Monday, October 06, 2008

Mountain Ash

A flash of light from the outlet, when I plug in the laptop: piercing blue at the center, yellow at the edges. I see, suddenly, all the wiring of the city, snaking through all those walls; the substations, the brooding gigantism of Bonneville dam, millions upon millions of lights burning, lights burning just to make a room cheerful, lights left on thoughtlessly. Motors running: kitchen appliances, clocks, stoves. I walk through the house with the lights out, and see tiny eyes glowing in every room, a dozen little red or green indicator lights on various gadgets that aren't even doing anything, but which feel the need to say that they're alive. Microwaves that want to tell me the time. Smoke alarms displaying vigilance. The machine equivalent of blogging.

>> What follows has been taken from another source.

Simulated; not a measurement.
{"fragment": "SiHCH3", "formula": "SiCH4", "face": "C54-TiSi₂(131)", "about": "Part of a network of reactions for the thermal atomic layer deposition of TiSi2 on itself. The slab was cut from the crystal at rev-vdW-DF2's lattice (a = 4.805, b = 8.267, c = 8.541 Å), and is 7.5 Å thick, with its lowest 50% of atoms held and Si and Ti outermost. In rev-vdW-DF2 its surface energy is 10% above that of the lowest face that was tried, (111), at chemical potentials midway between those of the film's equilibria with its two neighbouring solids. In rev-vdW-DF2's tests of this slab with Cl, CO and an adatom, a finer k-mesh than the energies' moved an energy of adsorption by up to 0.01 eV (0.8%), a wider cell (where the site was the same) by 0.008 eV (0.5%), and more held layers by 0.01 eV (0.7%), where the percentages are of those energies' mean size. The film is taken to be this form of the crystal, though it may grow in another, or be amorphous.", "method": "Plane-wave PAW DFT. rev-vdW-DF2 made the structures and vibrations, from starts that learned potentials proposed, and r²SCAN+rVV10, optB88-vdW and RPBE are single points on those structures. optB88-vdW is close kin to rev-vdW-DF2, so their agreement shows little, and RPBE has no dispersion, so it binds large fragments too weakly. A star marks what is adsorbed. Each fragment is alone in its cell on a clean face, where a film that grows is crowded and rough. Energies are electronic, with no zero-point energy unless they say so. The slab is Ti24Si48, with its lowest 36 atoms held, in a cell of 1.11 nm² by 25 Å, with a dipole correction. Its k-mesh is 2×2 shifted for structures and 3×3 shifted for energies, which are extrapolated from a Gaussian smearing of 0.2 eV. Each energy had a search for lower electronic states. rev-vdW-DF2's also tested for a magnet, and the other methods have spin only where it found one. Free molecules and solids were relaxed in rev-vdW-DF2 too, in cells and meshes of their own, and each method has one cutoff for them and the slab. Atoms count as bonded within 1.22 times the sum of their covalent radii plus 0.1 Å, and hollows of different stacking aren't told apart.", "search": "The learned potential PET-MAD relaxed 40 starts, which were made by docking it at random sites. It then tried 16 changes to the lowest. Another learned potential relaxed 96 more starts. DFT relaxed 3 of the proposed structures.", "known_errors": ["Against 9 binding energies of H, O and small molecules on Ru, Rh and Ir, derived from measurements, the mean absolute error was 0.33 eV (29% of the mean size) in rev-vdW-DF2, 0.49 (43%) in r²SCAN+rVV10, 0.33 (29%) in optB88-vdW and 0.29 (25%) in RPBE. In rev-vdW-DF2, all of them were too strong. RPBE's error is mostly that of NH₃ and two alkanes, which it binds too weakly or not at all. In rev-vdW-DF2, 7 differences between them of over 0.2 eV (0.61 on average) were 25% off, and 100% had the right sign. So rev-vdW-DF2 missed our pass mark (0.2 eV and 25%, with differences under 50% off and 85% right in sign). Trends between faces are barely tested. No measured case had a halogen, a precursor or a large ligand, or was on Mo or a compound.", "A random 75 early fragments were searched again, about three times as hard and from another seed. In rev-vdW-DF2 that found a state over 0.1 eV lower (3% of a mean formation energy) in 6 of them, by at most 0.8 eV. The larger ones among them had had about 50 to 65 starts on PET-MAD, where later ones have 112."], "formation_energy_eV": {"reaction": "CH4(g) + SiH4(g) → SiHCH3* + 2 H2(g)", "rev-vdW-DF2": -1.11, "r²SCAN+rVV10": -1.21, "optB88-vdW": -1.0, "RPBE": -0.48, "range": "0.73 eV, 77% of their mean size (0.21 eV without RPBE)", "signs": "agree"}, "in_rev-vdW-DF2": {"bonded": "Si to 3 Si and 2 Ti; H to 1 Ti", "bonds_to_the_slab_Å": {"Si5–Si(s)": [2.35, 2.41, 2.7], "Si5–Ti(s)": [2.66, 3.04], "H6–Ti(s)": [1.89]}, "own_bonds_Å": {"C1–H2": 1.1, "C1–H3": 1.1, "C1–H4": 1.1, "C1–Si5": 1.89, "Si5–H6": 1.68}, "bader_charge_e": -0.27, "bader_charges_e": {"C1": -0.7, "H2": 0.02, "H3": 0.02, "H4": 0.03, "Si5": 0.98, "H6": -0.63}, "work_function_eV": {"clean": 4.38, "with_it": 4.23}, "d_band_centre_of_the_bonded_atoms_when_clean_eV": 0.95, "largest_move_of_a_slab_atom_Å": 0.14, "wavenumbers_cm-1": "75 114 122 195 244 276 527 677 732 762 1219 1240 1320 1398 1403 2939 3016 3027", "poses_and_their_eV_above_it_on_the_structures_mesh": [["Si to 3 Si and 2 Ti; H to 1 Ti", 0.0], ["Si to 3 Si and 2 Ti; H to 1 Ti", 0.1]], "structure_Å": "C1 0.00 0.00 2.92; H2 -1.09 -0.12 2.91; H3 0.46 -0.91 3.33; H4 0.26 0.84 3.58; Si5 0.66 0.34 1.18; H6 2.22 0.62 1.70; Si(s) 1.48 -0.93 -0.68; Si(s) -1.40 0.34 -0.57; Si(s) 0.28 2.32 -0.03; Ti(s) 2.92 1.08 0.00; Ti(s) -0.70 -2.06 -0.09"}, "run_times": ["a search for a fragment's poses with the learned potential PET-MAD (78 atoms): 210 s on 16 vCPUs (AMD EPYC).", "relaxations with a learned potential, and not DFT (78 atoms): 7 s on one shared H100.", "rev-vdW-DF2 relaxation of a slab, 4 runs (72 to 78 atoms): 31 to 100 s each on 16 vCPUs (AMD EPYC, Intel Xeon).", "rev-vdW-DF2 single point on a slab, with a search for lower electronic states, 3 runs (72 to 78 atoms): 14 to 344 s each on 16 vCPUs (AMD EPYC, Intel Xeon).", "r²SCAN+rVV10 single point on a slab, with a search for lower electronic states, 2 runs (72 to 78 atoms): 104 to 333 s each on 16 vCPUs (AMD EPYC, Intel Xeon).", "optB88-vdW single point on a slab, with a search for lower electronic states, 2 runs (72 to 78 atoms): 31 s each on 16 vCPUs (AMD EPYC).", "RPBE single point on a slab, with a search for lower electronic states, 2 runs (72 to 78 atoms): 40 to 69 s each on 16 vCPUs (Intel Xeon).", "rev-vdW-DF2 force constants of an adsorbate by finite differences in the DFT code (78 atoms): 349 s on 16 vCPUs (AMD EPYC)."]}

Your pale face held an unearthly beauty yesterday, a beauty I wanted to reach through to, but am old enough to know can't be touched. Like reflections in a pool: the moment you touch, they vanish. Instead I turn your head and grasp the back of your neck and give the whole thing a soft wringing-out. "Like a cat picking up a kitten," someone said, an image that is inaccurate, but which always recurs. Then, putting a little traction on the skull with a thumb and forefinger in the suboccipitals, the other hand cradling the occiput, I rotate the head, slowly, barely perceptibly, like the wheel of the stars at night. I speculate that you must do yoga, and then realize that you, in your twenties, can probably take this range of motion quite for granted. All the way from the rising of Vega to the setting of Arcturus. I could turn even further, if I liked. Young owl.

Later you talk eagerly, glowing, sitting on the bed. I stand a little awkwardly -- I'm not willing to claim the intimacy of sitting on the bed or on the floor, and there's no other seat to be had -- and I feel again how oddly my age sits on me. But no. Really my age suits me, I think. I have always been this old, and now I've grown into it. The thing out of place is the way I thought of people my age when I was young, or maybe, to be more accurate, how I didn't think of people my age. In a just world you'd ignore me completely, tit for tat, as paper cut-out rather than as a person. Fortunately, fortunately, it's not a just world.

Sun on the mountain ash, its fruit a glowing rust-color, the even-set leaflets rippling in the breeze.

Forgive us our trespasses, as we forgive those who trespass against us.